Largely due to aging infrastructure and illegal connections to storm drains, during or after a heavy rainfall and/or a power outage, the Town of Parry Sound can experience a sewage bypass; meaning sewage may make its way into Georgian Bay.
Late last month, the Georgian Bay Preservation Alliance released 2016 data saying that Ontario municipalities dumped sewage into the bay for more than 325 hours during 43 events. At that time, approximately 18,000 tonnes of sewage made its way into the water.
Although in no way intending to cause public panic, Georgian Bay Preservation Alliance spokesperson Jon Telch said the public deserves to know when and for how long sewage is dumped into municipal waterways.
“You are absolutely correct in that instances of high rainfall volume trigger a sewage bypass, but what is concerning is the duration of those bypass dumps,” he said. “At times they are short, but depending on the severity of a storm, can take place for interrupted hours … Further, while these occurrences can be considered common, the GBPA is asking the question — should that be acceptable? It should be safe to say that no municipal politician in their right mind would wish to dump sewage into their local waterways.”
Telch said municipalities should be advocating to their federal and provincial counterparts for more infrastructure dollars.
As mandated, the Ministry of the Environment is notified of every bypass, said Peter Brown, Parry Sound director of public works. Further, he said he takes no issue in letting the public know, but wants to ensure that other municipalities are doing the same.

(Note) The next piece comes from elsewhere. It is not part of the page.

Neural-network predictions for known or invented materials.

the AlAsP (P content 18.75%)/Al0.625Ga0.375As0.8125Sb0.1875 interface on a (001) GaAs substrate was studied in ML-HSE06 with spin–orbit coupling (remark: this method failed a lab check), where its barrier height for electrons going from AlAs0.8125P0.1875 to Al0.625Ga0.375As0.8125Sb0.1875 equals 0.24 eV.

“I think it’s a good idea, I don’t have a problem with doing it, but I just want to make sure that everybody is doing it and playing by the same rules. Because when sewage is bypassing it is going into Georgian Bay — that’s just a fact that we don’t hide,” Brown said. “These things happen largely based on weather. There are the rare occasions where it’s based on mechanical or power failure.”

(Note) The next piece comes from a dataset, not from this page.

Neural-network predictions for materials that may not exist

trigonal AgAl3Ti2O9 (P-3m1) / ML-r²SCAN shifted to the HSE06 gap / refractive index at long wavelengths 2.03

During the June 30 power outage in Parry Sound, Brown said there were no bypasses because town staff remained vigilant to ensure the facility was running.
“We didn’t have any bypasses due to the power failure, because staff were on top of it — they had generators and had two pumper trucks come in and make sure everything was running smoothly. But there are times when the power goes out and there’s so many stations are out — we may get a bypass.”
Sewage plants, Brown said, are not constructed for eavestrough downspouts, sump pumps, roof leaders, or storm sewers — many of which in Parry Sound are connected to waste water system making their way to the treatment plant.
Even with the Ministry of the Environment being notified about bypasses, Telch said that information — although public — is difficult to find.
“The benefit to the public of having access to this information regularly is that the public will then have all the tools required to make decisions about their daily, weekly, monthly use of their municipal waterways. As an example, if you reside in Georgian Bay, have a dock and enjoy swimming, you might want to know if sewage was dumped directly into your side of the bay the night before your morning dip. Maybe you have young relatives visiting and as a result, you want to know when the last sewage dump took place before letting them jump in.”
Moreover, Telch said the public can no longer be certain of water safety with the adage of “dilution is the solution” meaning that a body of water such as Georgian Bay is large enough to dilute any amount of raw sewage dumped.
“With climate change impacting weather patterns, the events of severe weather sewage dumping can be expected to rise … can we — the public — be absolutely sure of (no associated health risks)?”
Brown said he takes exception with the word “dump” repeatedly used by Georgian Bay Preservation Alliance.
“The Town of Parry Sound does not dump sewage into Georgian Bay. We experience bypasses that are beyond our control. An increase in infrastructure dollars is one thing, getting roof drains and sump pumps off the sanitary system is another and the public needs to be aware of this.”